Darn! I’ll bet he just knew he’d left out something. Maybe in the second edition he can add this helpful road map to the peaceful millennium as an appendix. “Oh, by the way,” he may say, “in the unlikely event that you decide to take anything I say seriously, here’s how to go about the establishment of world peace.” But the omission is not a serious one to Richard Falk, who writes that “even if there is no practical fulfillment of Mr. Schell”s ideas for security and world order, his book at the very least belongs on the very narrow shelf of classic studies of alternatives to the war system.”

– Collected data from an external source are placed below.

Relaxed structures from a DFT study of Pd on Ni's site at the antiphase boundary on (110) in NiAl (Pm-3m)

They can include metastable forms and reference structures, such as a clean host or a free molecule. Learned potentials proposed many of the starting structures, and made any amorphous part.

A guest at one site (Al72Ni71Pd), relaxed in r2SCAN:
144
Lattice="0 8.1003 0 -8.5917 0 0 -1.4319 -2.842 24.3886" pbc="T T T"
Al -7.165 0.418 0.948
Al -4.301 0.418 0.949
Al -1.436 0.418 0.948
Ni -8.597 2.444 0.953
Ni -5.733 2.443 0.953
Ni -2.869 2.443 0.954
Al -7.164 4.468 0.952
Al -4.301 4.468 0.953
Al -1.437 4.468 0.952
Ni -8.597 6.493 0.953
Ni -5.733 6.494 0.953
Ni -2.869 6.494 0.953
Ni -8.597 0.415 2.972
Ni -5.735 0.416 2.969
Ni -2.867 0.416 2.969
Al -7.166 2.442 2.973
Al -4.301 2.443 2.972
Al -1.436 2.442 2.973
Ni -8.597 4.466 2.976
Ni -5.734 4.466 2.977
Ni -2.868 4.466 2.977
Al -7.165 6.492 2.973
Al -4.301 6.492 2.972
Al -1.437 6.492 2.973
Al -7.166 0.424 4.996
Al -4.301 0.423 4.987
Al -1.436 0.423 4.996
Ni -5.734 2.449 4.99
Ni -2.868 2.448 4.99
Ni -8.597 2.45 4.993
Al -7.165 4.474 5.001
Al -4.301 4.473 5
Al -1.437 4.474 5.001
Ni -8.597 6.498 4.992
Ni -5.734 6.497 4.99
Ni -2.869 6.497 4.99
Ni -8.598 0.434 7.026
Ni -5.722 0.436 7.008
Ni -2.881 0.436 7.009
Al -7.165 2.454 7.016
Al -4.301 2.456 7.012
Al -1.438 2.454 7.016
Ni -8.598 4.486 7.03
Ni -5.734 4.486 7.029
Ni -2.87 4.486 7.029
Al -7.164 6.503 7.015
Al -4.301 6.503 7.013
Al -1.439 6.503 7.015
Al -7.135 0.407 9.016
Al -1.468 0.407 9.015
Ni -8.597 2.442 9.043
Ni -5.728 2.437 9.04
Ni -2.876 2.437 9.04
Ni -8.598 6.466 9.037
Ni -5.728 6.481 9.043
Ni -2.875 6.481 9.043
Al -4.301 0.409 9.051
Al -7.161 4.457 9.057
Al -4.301 4.459 9.051
Al -1.442 4.457 9.057
Al -4.302 2.418 11.035
Al -7.131 2.479 11.035
Al -1.472 2.48 11.035
Al -7.126 6.432 11.041
Al -1.477 6.432 11.042
Al -4.301 6.494 11.038
Pd -8.597 0.392 11.09
Ni -5.727 0.4 11.065
Ni -2.874 0.401 11.065
Ni -8.597 4.452 11.069
Ni -5.698 4.45 11.072
Ni -2.904 4.45 11.072
Ni -7.122 -0.398 13.245
Ni -4.3 -0.373 13.207
Ni -1.479 -0.398 13.246
Al -5.736 1.639 13.238
Al -2.864 1.639 13.238
Ni -7.163 3.682 13.202
Ni -4.3 3.66 13.206
Ni -1.438 3.682 13.202
Al -8.596 5.699 13.24
Al -5.717 5.684 13.245
Al -2.883 5.683 13.245
Al -8.596 1.659 13.283
Al -8.596 -0.387 15.218
Al -5.722 -0.388 15.228
Al -2.878 -0.388 15.229
Ni -7.155 1.637 15.238
Ni -4.3 1.644 15.226
Ni -1.445 1.637 15.239
Al -8.596 3.668 15.214
Al -5.732 3.662 15.213
Al -2.868 3.662 15.213
Ni -7.159 5.69 15.224
Ni -4.3 5.682 15.237
Ni -1.441 5.69 15.224
Ni -7.164 -0.416 17.246
Ni -1.435 -0.416 17.246
Ni -7.163 3.635 17.236
Ni -4.299 3.636 17.24
Ni -1.436 3.635 17.236
Al -8.596 5.667 17.25
Ni -4.3 -0.416 17.25
Al -8.596 1.617 17.255
Al -5.73 1.617 17.258
Al -2.87 1.617 17.258
Al -5.733 5.666 17.255
Al -2.867 5.666 17.255
Al -8.596 -0.404 19.271
Al -5.733 -0.404 19.272
Al -2.868 -0.404 19.272
Ni -7.165 1.621 19.28
Ni -4.3 1.622 19.279
Ni -1.436 1.621 19.28
Al -8.596 3.646 19.266
Al -5.733 3.646 19.267
Al -2.867 3.646 19.267
Ni -7.166 5.672 19.275
Ni -4.3 5.671 19.278
Ni -1.435 5.672 19.275
Al -8.597 -2.423 21.294
Al -5.733 -2.423 21.294
Al -2.868 -2.423 21.294
Ni -7.165 -0.396 21.296
Ni -4.301 -0.396 21.296
Ni -1.436 -0.395 21.296
Al -8.596 1.628 21.297
Al -5.733 1.628 21.296
Al -2.869 1.628 21.296
Ni -7.165 3.654 21.292
Ni -4.301 3.654 21.292
Ni -1.436 3.654 21.292
Ni -7.164 -2.424 23.312
Ni -4.3 -2.424 23.313
Ni -1.437 -2.424 23.313
Al -8.597 -0.398 23.318
Al -5.733 -0.399 23.318
Al -2.869 -0.398 23.318
Ni -7.164 1.626 23.316
Ni -4.301 1.626 23.316
Ni -1.437 1.626 23.316
Al -8.597 3.652 23.317
Al -5.733 3.652 23.316
Al -2.869 3.652 23.316

A guest at one site (Al72Ni71Pd), relaxed in r2SCAN:
144
Lattice="0 8.1003 0 -8.5917 0 0 -1.4319 -2.842 24.3886" pbc="T T T"
Al -7.165 0.418 0.947
Al -4.301 0.418 0.946
Al -1.437 0.418 0.947
Ni -8.597 2.443 0.948
Ni -5.734 2.444 0.944
Ni -2.867 2.444 0.943
Al -7.165 4.469 0.947
Al -4.301 4.47 0.946
Al -1.437 4.469 0.947
Ni -8.597 6.494 0.953
Ni -5.734 6.494 0.954
Ni -2.868 6.494 0.953
Ni -8.597 0.417 2.971
Ni -5.733 0.415 2.971
Ni -2.869 0.415 2.971
Al -7.164 2.443 2.965
Al -4.301 2.443 2.955
Al -1.437 2.443 2.965
Ni -8.597 4.466 2.972
Ni -5.733 4.468 2.97
Ni -2.869 4.468 2.97
Al -7.166 6.493 2.973
Al -4.301 6.493 2.972
Al -1.436 6.493 2.973
Al -7.164 0.423 4.997
Al -4.301 0.421 4.996
Al -1.438 0.423 4.997
Ni -8.597 2.449 4.98
Ni -5.718 2.448 4.966
Ni -2.884 2.448 4.966
Al -7.165 4.476 4.998
Al -4.301 4.477 4.995
Al -1.438 4.476 4.998
Ni -8.597 6.501 4.992
Ni -5.734 6.498 4.993
Ni -2.868 6.499 4.993
Ni -8.598 0.431 7.028
Ni -5.729 0.434 7.03
Ni -2.874 0.434 7.03
Al -7.127 2.455 6.963
Al -4.301 2.454 7.015
Al -1.475 2.456 6.963
Ni -8.598 4.487 7.033
Ni -5.727 4.489 7.028
Ni -2.877 4.489 7.028
Al -7.164 6.504 7.02
Al -4.301 6.506 7.015
Al -1.439 6.503 7.02
Pd -8.597 2.432 9.046
Ni -5.732 2.433 9.049
Ni -2.871 2.434 9.049
Al -7.128 0.359 9.068
Al -4.301 0.417 9.066
Al -1.475 0.359 9.068
Al -4.301 4.449 9.064
Al -7.127 4.506 9.066
Al -1.475 4.507 9.067
Ni -8.597 6.482 9.053
Ni -5.703 6.483 9.055
Ni -2.9 6.483 9.055
Al -4.301 2.429 11.043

“The war system”? For there to be a war system — as opposed to just “the system” which happens, from time to time, to produce war — there must also be a peace system, now mustn’t there? The logic is inescapable. Yet no one has ever experienced the putative peace system. As a matter of fact, the existence of this peace system is precisely what Falk is attempting to establish by positing the existence of “the war system.” This is what is known in logic as begging the question. It is a mistake. An error. A solecism. But we don’t recognize it as such because we are so used to making similar errors that we can hardly see them as errors anymore.

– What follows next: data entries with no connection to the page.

Relaxed structures: P42/mnm V8N(100) on Fm-3m Cu(100)

3 cells of V8N(100) on 12 of Cu(100), with [011] along [01-5]; the film is strained by +3.8% and −4.2% in the plane and +0.6% along its normal. The learned potential PET-MAD placed the film on the substrate, for up to three pairs of terminations. DFT then relaxed up to 6 Å on each side of the interface, with the rest of the substrate held and the rest of the film rigid, and the same atoms of each slab alone.

The interface (84 Cu, 9 N and 72 V atoms), relaxed in r2SCAN+rVV10:
165
Lattice="5.0479 7.5718 0 -5.0479 7.5718 0 0 0 38.4" pbc="T T F"
Cu 0 -0.001 7.331
Cu 0 2.523 7.331
Cu -2.524 5.047 7.331
Cu 0 5.047 7.331
Cu 2.524 5.047 7.331
Cu -2.524 7.57 7.331
Cu 0 7.571 7.331
Cu 2.524 7.571 7.331
Cu -2.524 10.094 7.331
Cu 0 10.095 7.331
Cu 2.524 10.095 7.331
Cu 0 12.618 7.331
Cu -1.263 3.784 9.049
Cu 1.261 3.784 9.049
Cu -3.787 6.308 9.049
Cu -1.263 6.308 9.049
Cu 1.261 6.308 9.049
Cu 3.785 6.308 9.049
Cu -3.787 8.832 9.049
Cu -1.263 8.832 9.049
Cu 1.261 8.832 9.049
Cu 3.785 8.832 9.049
Cu -1.263 11.356 9.049
Cu 1.261 11.356 9.049
Cu 0.001 0.001 10.827
Cu 0.001 2.525 10.827
Cu -2.523 5.049 10.827
Cu 0.001 5.049 10.827
Cu 2.525 5.049 10.827
Cu -2.523 7.573 10.827
Cu 0.001 7.573 10.827
Cu 2.525 7.573 10.827
Cu -2.523 10.097 10.827
Cu 0.001 10.097 10.827
Cu 2.525 10.097 10.827
Cu 0.001 12.62 10.827
Cu -1.262 3.786 12.581
Cu 1.262 3.786 12.581
Cu -3.786 6.31 12.581
Cu -1.262 6.31 12.581
Cu 1.262 6.31 12.581
Cu 3.786 6.31 12.581
Cu -3.786 8.834 12.581
Cu -1.262 8.834 12.581
Cu 1.262 8.834 12.581
Cu 3.786 8.834 12.581
Cu -1.262 11.358 12.581
Cu 1.262 11.358 12.581
Cu 0.012 2.525 14.344
Cu 0.009 5.049 14.349
Cu 2.526 5.046 14.341
Cu -2.532 7.577 14.345
Cu 0.001 7.582 14.332
Cu 2.507 7.562 14.346
Cu 5.036 7.566 14.339
Cu -2.514 10.095 14.337
Cu 0.005 10.088 14.347
Cu 2.527 10.087 14.342
Cu -0.001 12.607 14.349
Cu -2.517 5.046 14.362
Cu -1.205 3.773 16.093
Cu 1.325 3.796 16.11
Cu -3.83 6.32 16.082
Cu 1.237 6.308 16.124
Cu 3.734 6.281 16.102
Cu -1.245 6.362 16.073
Cu -1.268 8.842 16.125
Cu 1.235 8.804 16.122
Cu 3.774 8.811 16.073
Cu -3.784 8.854 16.089
Cu -1.24 11.329 16.107
Cu 1.29 11.316 16.096
Cu -2.467 5.129 17.73
Cu 4.869 7.546 17.829
Cu 2.638 10.048 17.826
Cu 0.028 12.52 17.837
Cu 0.159 2.531 17.889
Cu 0.028 5.041 17.882
Cu -2.699 7.62 17.899
Cu 2.574 5.058 17.952
Cu -0.191 7.574 17.998
Cu 2.327 7.552 17.977
Cu 0.135 10.048 17.987
Cu -2.365 10.124 17.966
V 3.856 8.888 19.701
V 2.035 11.447 19.712
V 0.719 13.882 19.757
V -3.842 8.799 19.943
V -0.638 3.74 20.004
V 1.756 3.746 20.006
V -1.999 6.294 19.972
V -1.452 8.801 19.997
V 0.338 6.231 20.067
V 1.108 8.805 20.092
V -0.711 11.306 20.132
V 2.811 6.295 20.182
N 1.013 10.634 21.036
N -0.568 13.179 20.981
N 2.779 8.138 21.051
V 4.409 7.415 22.024
V 2.681 9.944 22.026
V 1.004 12.45 22.038
V 0.218 2.439 22.058
V -1.462 4.963 22.077
V -3.112 7.501 22.063
V 0.978 4.921 22.179
V -0.7 7.447 22.17
V -2.411 9.986 22.157
V 1.683 7.353 22.404
V -0.037 9.858 22.396
V -1.673 12.402 22.384
V -0.862 3.569 24.049
V -2.537 6.091 24.047
V -4.223 8.621 24.046
V 3.496 8.713 24.294
V 1.806 11.237 24.296
V 0.134 13.758 24.287
V 1.847 3.632 24.429
V 0.171 6.153 24.438
V 2.767 6.224 24.384
V -1.52 8.673 24.434
V 1.075 8.755 24.387
V -0.62 11.276 24.387
N 0.231 4.343 25.406
N -1.451 6.866 25.406
N -3.134 9.39 25.406
V 0.298 2.543 26.382
V -1.385 5.066 26.382
V 4.442 7.506 26.415
V -3.068 7.59 26.382
V 2.759 10.03 26.415
V 1.077 12.554 26.415
V 2.008 7.545 26.522
V 0.326 10.069 26.522
V -1.357 12.593 26.522
V 1.319 5.136 26.752
V -0.364 7.66 26.752
V -2.046 10.184 26.752
V 3.794 8.88 28.404
V 2.111 11.405 28.404
V 0.429 13.928 28.404
V -0.516 3.755 28.622
V -2.199 6.279 28.622
V -3.882 8.803 28.622
V 1.956 3.74 28.707
V 0.273 6.264 28.707
V -1.409 8.788 28.707
V 2.827 6.319 28.81
V 1.144 8.843 28.81
V -0.538 11.367 28.81
N 2.739 8.106 29.882
N 1.057 10.63 29.882
N -0.626 13.153 29.882
V 4.527 7.495 30.518
V 2.844 10.019 30.518
V 1.162 12.543 30.518
V 0.301 2.462 30.669
V 1.032 4.947 30.71
V -1.382 4.986 30.669
V -3.064 7.51 30.669
V -0.65 7.471 30.71
V -2.333 9.994 30.71
V 1.603 7.288 31.142
V -0.079 9.812 31.142
V -1.762 12.336 31.142

The strained slab of P42/mnm V8N(100) alone (9 N and 72 V atoms), relaxed in r2SCAN+rVV10:
81
Lattice="5.0479 7.5718 0 -5.0479 7.5718 0 0 0 25.6" pbc="T T F"
V 3.883 8.903 7.03
V 2.2 11.427 7.031
V 0.518 13.951 7.03
V -0.557 3.737 7.477
V 1.832 3.706 7.462
V 0.149 6.23 7.462
V -2.239 6.261 7.477
V -3.922 8.785 7.477
V -1.534 8.754 7.462
V 2.653 6.203 7.643
V 0.97 8.727 7.643
V -0.713 11.251 7.643
N 2.761 8.134 8.321
N 1.078 10.658 8.321
N -0.604 13.182 8.321
V 4.376 7.423 9.374
V 2.693 9.947 9.374
V 1.011 12.471 9.374
V 0.201 2.422 9.497
V -1.481 4.946 9.497
V -3.164 7.47 9.497
V 0.968 4.917 9.577
V -0.715 7.441 9.577
V -2.397 9.965 9.577
V 1.698 7.356 9.776
V 0.015 9.88 9.776
V -1.667 12.404 9.776
V -0.859 3.552 11.455
V -2.541 6.076 11.455
V -4.224 8.6 11.455
V 3.487 8.7 11.679
V 1.804 11.223 11.679
V 0.122 13.747 11.679
V 1.863 3.619 11.84
V 0.18 6.143 11.84
V 2.763 6.222 11.774
V -1.503 8.667 11.84
V 1.081 8.746 11.774
V -0.602 11.27 11.774
N 0.238 4.33 12.803
N -1.445 6.854 12.803
N -3.127 9.378 12.803
V 0.304 2.53 13.779
V -1.379 5.054 13.779
V 4.449 7.494 13.812
V -3.061 7.578 13.779
V 2.766 10.018 13.812
V 1.083 12.542 13.812
V 2.015 7.533 13.919
V 0.332 10.057 13.919
V -1.35 12.581 13.919
V 1.326 5.124 14.149
V -0.357 7.648 14.149
V -2.04 10.172 14.149
V 3.801 8.868 15.801
V 2.118 11.392 15.801
V 0.435 13.916 15.801
V -0.51 3.743 16.019
V -2.193 6.267 16.019
V -3.875 8.791 16.019
V 1.963 3.728 16.104
V 0.28 6.252 16.104
V -1.403 8.776 16.104
V 2.833 6.307 16.207
V 1.151 8.831 16.207
V -0.532 11.354 16.207
N 2.746 8.093 17.279
N 1.063 10.617 17.279
N -0.62 13.141 17.279
V 4.533 7.483 17.915
V 2.851 10.007 17.915
V 1.168 12.531 17.915
V 0.307 2.449 18.066
V 1.039 4.934 18.107
V -1.375 4.973 18.066
V -3.058 7.497 18.066
V -0.644 7.458 18.107
V -2.326 9.982 18.107
V 1.61 7.276 18.539
V -0.073 9.8 18.539
V -1.756 12.324 18.539

The interface (84 Cu, 9 N and 72 V atoms), relaxed in r2SCAN+rVV10:
165
Lattice="5.0479 7.5718 0 -5.0479 7.5718 0 0 0 38.4" pbc="T T F"
Cu 0 -0.001 7.027
Cu 0 2.523 7.027
Cu -2.524 5.047 7.027
Cu 0 5.047 7.027
Cu 2.524 5.047 7.027
Cu -2.524 7.57 7.027
Cu 0 7.571 7.027
Cu 2.524 7.571 7.027
Cu -2.524 10.094 7.027
Cu 0 10.095 7.027
Cu 2.524 10.095 7.027
Cu 0 12.618 7.027
Cu -1.263 3.784 8.745
Cu 1.261 3.784 8.745
Cu -3.787 6.308 8.745
Cu -1.263 6.308 8.745
Cu 1.261 6.308 8.745
Cu 3.785 6.308 8.745
Cu -3.787 8.832 8.745
Cu -1.263 8.832 8.745
Cu 1.261 8.832 8.745
Cu 3.785 8.832 8.745
Cu -1.263 11.356 8.745
Cu 1.261 11.356 8.745
Cu 0.001 0.001 10.523
Cu 0.001 2.525 10.523
Cu -2.523 5.049 10.523
Cu 0.001 5.049 10.523
Cu 2.525 5.049 10.523
Cu -2.523 7.573 10.523
Cu 0.001 7.573 10.523
Cu 2.525 7.573 10.523
Cu -2.523 10.097 10.523
Cu 0.001 10.097 10.523
Cu 2.525 10.097 10.523
Cu 0.001 12.62 10.523
Cu -1.262 3.786 12.277
Cu 1.262 3.786 12.277
Cu -3.786 6.31 12.277
Cu -1.262 6.31 12.277
Cu 1.262 6.31 12.277
Cu 3.786 6.31 12.277
Cu -3.786 8.834 12.277
Cu -1.262 8.834 12.277
Cu 1.262 8.834 12.277
Cu 3.786 8.834 12.277
Cu -1.262 11.358 12.277
Cu 1.262 11.358 12.277
Cu 0.034 2.578 14.019
Cu 0.047 5.104 14.047
Cu 2.501 7.523 14.032
Cu 0.002 7.593 14.047
Cu 2.475 10.131 14.032
Cu -0.045 12.568 14.048
Cu -0.019 15.102 14.036
Cu 2.527 5.021 14.061
Cu -2.532 5.072 14.058
Cu -2.498 7.588 14.06
Cu -2.48 10.126 14.075
Cu -0.031 10.072 14.075
Cu 3.725 8.851 15.598
Cu -1.195 3.87 15.701
Cu -3.878 6.257 15.731
Cu -3.759 8.9 15.692
Cu -1.177 6.404 15.826
Cu 1.247 8.765 15.825
Cu 1.154 11.328 15.835
Cu 1.383 3.898 15.915
Cu 3.687 6.1 15.899
Cu 1.302 6.382 15.907
Cu -1.241 8.836 15.967
Cu -1.257 11.258 16.02
Cu 4.823 7.632 17.201
Cu 0.014 2.544 17.3
Cu -2.503 5.065 17.303
Cu 2.612 10.09 17.317
Cu -2.751 7.559 17.376
Cu 0.082 5.216 17.615
Cu 0.23 9.866 17.716
Cu 2.542 6.237 18.241
Cu 0.292 7.529 18.307
Cu -1.009 11.732 18.488
Cu 1.672 3.725 18.762
Cu -1.676 9.065 18.927
V 0.463 13.806 19.018
V 3.501 8.64 19.116
V -1.012 3.718 19.234
V -4.193 8.775 19.2
V 1.651 11.41 19.188
V -1.957 6.344 19.319
V 1.663 7.832 20.521
V -0.055 10.335 20.541
V 3.271 5.341 20.58
V 0.856 5.359 20.672
V -0.664 7.828 20.996
V -2.41 10.434 20.99
V 0.207 2.725 21.061
V -3.111 7.798 21.104
V -1.467 5.23 21.212
V 4.378 7.777 21.21
V 2.64 10.28 21.227
V 0.999 12.87 21.227
N 2.636 8.425 22.073
N 0.926 10.966 22.075
N -0.726 13.495 22.065
V 1.84 4.101 23.02
V 0.196 6.593 23.049
V 2.705 6.669 23.027
V 1.013 9.176 23.022
V -0.687 11.709 23.003
V -1.512 9.141 23.063
V -0.591 4.098 23.175
V -2.263 6.659 23.205
V -3.948 9.174 23.174
V 3.732 9.242 23.441
V 2.035 11.767 23.446
V 0.364 14.299 23.441
V 1.218 5.474 25.053
V -0.464 7.998 25.053
V -2.147 10.522 25.053
V 1.908 7.891 25.321
V 0.226 10.415 25.321
V -1.457 12.939 25.321
V 0.211 2.887 25.45
V -1.472 5.411 25.45
V -3.155 7.935 25.45
V 4.353 7.852 25.417
V 2.67 10.376 25.417
V 0.987 12.9 25.417
N 0.143 4.687 26.426
N -1.539 7.211 26.426
N -3.222 9.735 26.426
V 1.766 3.969 27.383
V 0.084 6.493 27.383
V 2.684 6.572 27.416
V -1.599 9.017 27.383
V 1.002 9.096 27.416
V -0.681 11.62 27.416
V 3.442 9.069 27.537
V 1.759 11.593 27.537
V 0.076 14.117 27.537
V 0.764 1.387 27.81
V -0.919 3.91 27.81
V -2.601 6.434 27.81
V 3.354 5.207 29.4
V 1.671 7.731 29.4
V -0.012 10.255 29.4
V 0.908 5.287 29.579
V -0.774 7.811 29.579
V -2.457 10.335 29.579
V 0.118 2.766 29.785
V -1.564 5.29 29.785
V 4.249 7.721 29.774
V -3.247 7.814 29.785
V 2.567 10.245 29.774
V 0.884 12.769 29.774
N 2.778 8.542 30.903
N 1.095 11.066 30.903
N -0.588 13.59 30.903
V 2.63 6.594 31.429
V 0.948 9.118 31.429
V -0.735 11.642 31.429
V 1.725 4.085 31.458
V 0.042 6.609 31.458
V -1.64 9.133 31.458

The strained slab of P42/mnm V8N(100) alone (9 N and 72 V atoms), relaxed in r2SCAN+rVV10:
81
Lattice="5.0479 7.5718 0 -5.0479 7.5718 0 0 0 25.6" pbc="T T F"
V 0.624 1.381 6.593
V -1.059 3.905 6.593
V -2.741 6.429 6.593
V 3.71 8.803 6.59
V 2.028 11.327 6.589
V 0.345 13.851 6.59
V 3.231 5.326 8.126
V 1.548 7.849 8.126
V -0.134 10.373 8.126
V 0.855 5.381 8.436
V -0.828 7.906 8.436
V -2.511 10.429 8.436
V 0.134 2.856 8.571
V -1.549 5.38 8.571
V -3.231 7.904 8.571
V 4.346 7.838 8.73
V 2.664 10.362 8.731
V 0.982 12.886 8.731
N 2.59 8.479 9.565
N 0.908 11.003 9.565
N -0.775 13.527 9.565
V 2.627 6.685 10.512
V 0.944 9.209 10.512
V -0.739 11.733 10.512
V 1.801 4.114 10.561
V 0.119 6.638 10.561
V -1.564 9.162 10.561
V 1.059 1.623 10.691
V -0.624 4.147 10.691
V -2.306 6.671 10.691
V 3.682 9.277 10.938
V 1.999 11.801 10.938
V 0.316 14.325 10.938
V 1.177 5.497 12.558
V -0.505 8.02 12.558
V -2.188 10.544 12.558
V 3.55 5.39 12.826
V 1.867 7.914 12.826
V 0.184 10.438 12.826
V 4.311 7.874 12.922
V 2.629 10.398 12.922
V 0.946 12.922 12.922
V 0.169 2.909 12.955
V -1.513 5.433 12.955
V -3.196 7.957 12.955
N 0.102 4.709 13.93
N -1.581 7.233 13.93
N -3.263 9.757 13.93
V 1.725 3.991 14.888
V 0.042 6.515 14.888
V 2.643 6.595 14.921
V -1.64 9.039 14.888
V 0.961 9.119 14.921
V -0.722 11.643 14.921
V 3.4 9.091 15.042
V 1.718 11.615 15.042
V 0.035 14.139 15.042
V 0.723 1.409 15.315
V -0.96 3.933 15.315
V -2.643 6.457 15.315
V 3.312 5.229 16.905
V 1.63 7.753 16.905
V -0.053 10.277 16.905
V 0.867 5.309 17.084
V -0.816 7.833 17.084
V -2.498 10.357 17.084
V 0.077 2.788 17.29
V -1.606 5.312 17.29
V 4.208 7.744 17.279
V -3.288 7.836 17.29
V 2.526 10.268 17.279
V 0.843 12.791 17.279
N 2.736 8.564 18.408
N 1.054 11.088 18.408
N -0.629 13.612 18.408
V 2.589 6.616 18.934
V 0.906 9.14 18.934
V -0.776 11.664 18.934
V 1.684 4.108 18.963
V 0.001 6.632 18.963
V -1.681 9.155 18.963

For where do you suppose he got the idea of “the war system”? I think he got it from the same place that previous generations of revolutionaries got “sexism” and “imperialism” and “capitalism.” All are fictitious names whose purpose is to establish, quite falsely, that the world of things-as-they-are is merely contingent and the result of some wrong turn in the distant past, or else an inevitable tide of history moving us from one (bad) thing to another (better) one. Ultimately, they all derive from Karl Marx’s most famous dictum: Philosophers have explained the world; the point, however, is to change it.

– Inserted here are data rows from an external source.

Relaxed structures from a DFT study of Tl substituting for Au at the Σ7 (321)[-111] symmetric tilt grain boundary in fcc Au; one Tl atom per 0.32 nm² of boundary, pulled along its normal at 0 K with the lateral lattice held, 44-site bicrystal 5.1 Å across at its narrowest with boundaries 12 Å apart

They can include metastable forms, forms that only their symmetry keeps from distorting, and reference structures, such as a clean host or a free molecule. Many lattices were held, and may come from another functional. Learned potentials proposed many of the starting structures, and made any amorphous part.

A periodic cell (42 Au and 2 Tl atoms), relaxed in RPBE with the lattice held, which leaves a tensile stress of 4.1 GPa along z:
44
Lattice="4.8478 4.5347 0 -2.4239 4.5347 0 0 0 28.3161" pbc="T T T"
Tl 1.18 7.176 0.114
Au -0.491 4.263 0.502
Au -0.489 1.306 1.032
Au 1.917 4.545 2.173
Au -0.518 6.094 2.79
Au -0.535 3.174 3.297
Au 4.262 4.774 3.802
Au 1.894 6.449 4.475
Au 1.88 3.446 5.067
Au -0.595 5.045 5.617
Au -0.6 2.157 6.211
Au 1.817 8.316 6.794
Au 1.772 5.317 7.368
Au 1.767 2.407 7.956
Au -0.659 4.053 8.548
Au 4.135 5.649 9.094
Au 1.698 7.184 9.687
Au 1.754 4.326 10.375
Au -0.714 5.932 10.866
Au -0.733 2.999 11.368
Au 4.101 4.555 11.987
Au 1.657 3.243 13.16
Au -0.76 4.824 13.64
Tl 2.412 6.48 14.04
Au 0.814 1.999 15.714
Au 0.688 4.81 16.201
Au 3.092 3.181 17.014
Au 3.071 6.071 17.375
Au -1.804 4.452 17.934
Au 0.549 2.791 18.588
Au 0.603 5.66 19.197
Au 3.025 4.05 19.832
Au 3.025 6.984 20.356
Au 0.627 0.809 20.941
Au 0.613 3.678 21.523
Au 0.635 6.574 22.109
Au 3.06 4.973 22.626
Au -1.788 3.366 23.258
Au 0.69 1.702 23.884
Au 0.624 4.566 24.53
Au 3.015 2.946 25.092
Au 2.997 5.84 25.44
Au -1.863 4.214 26.227
Au 0.393 2.475 26.8

A periodic cell (44 Au atoms), relaxed in r2SCAN with the lattice held, which leaves a compressive stress of 0.2 GPa along z:
44
Lattice="4.7654 4.4576 0 -2.3827 4.4576 0 0 0 24.8526" pbc="T T T"
Au 4.035 5.588 0.608
Au 1.853 7.283 1.014
Au 1.721 4.178 1.454
Au -0.589 5.852 2.02
Au -0.582 3.063 2.656
Au 4.178 4.624 3.255
Au 1.792 6.183 3.7
Au 1.798 3.33 4.27
Au -0.58 4.945 4.843
Au -0.602 2.073 5.413
Au 1.78 8.113 5.957
Au 1.784 5.259 6.48
Au 1.783 2.385 7.026
Au -0.622 3.971 7.595
Au 4.148 5.586 8.169
Au 1.773 7.19 8.738
Au 1.769 4.29 9.183
Au -0.62 5.851 9.783
Au -0.612 3.063 10.419
Au 4.227 4.736 10.985
Au 1.712 6.09 11.424
Au 1.912 3.328 11.831
Au -1.653 3.326 13.033
Au 0.526 1.63 13.444
Au 0.657 4.738 13.885
Au 2.97 3.066 14.442
Au 2.959 5.853 15.084
Au -1.802 4.289 15.683
Au 0.586 2.733 16.127
Au 0.577 5.587 16.697
Au 2.955 3.972 17.269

The point, rather, is that you can’t change it. Or rather, that the things you can change about it do not include the human tendency to act on greed, fear, prejudice and lust in certain predictable ways. Witness the fact that in spite of all the generations of revolutionaries since Marx, the world is more or less the same — at least with respect to the accumulation of capital and the willingness to make war. Some of the crusaders against these evils have wrought some not unwelcome changes around the margins of the dominant culture, but it would be mere moonshine to suppose that they or any alternative “system” they might propose will ever produce the kind of war-free world that Schell dreams of.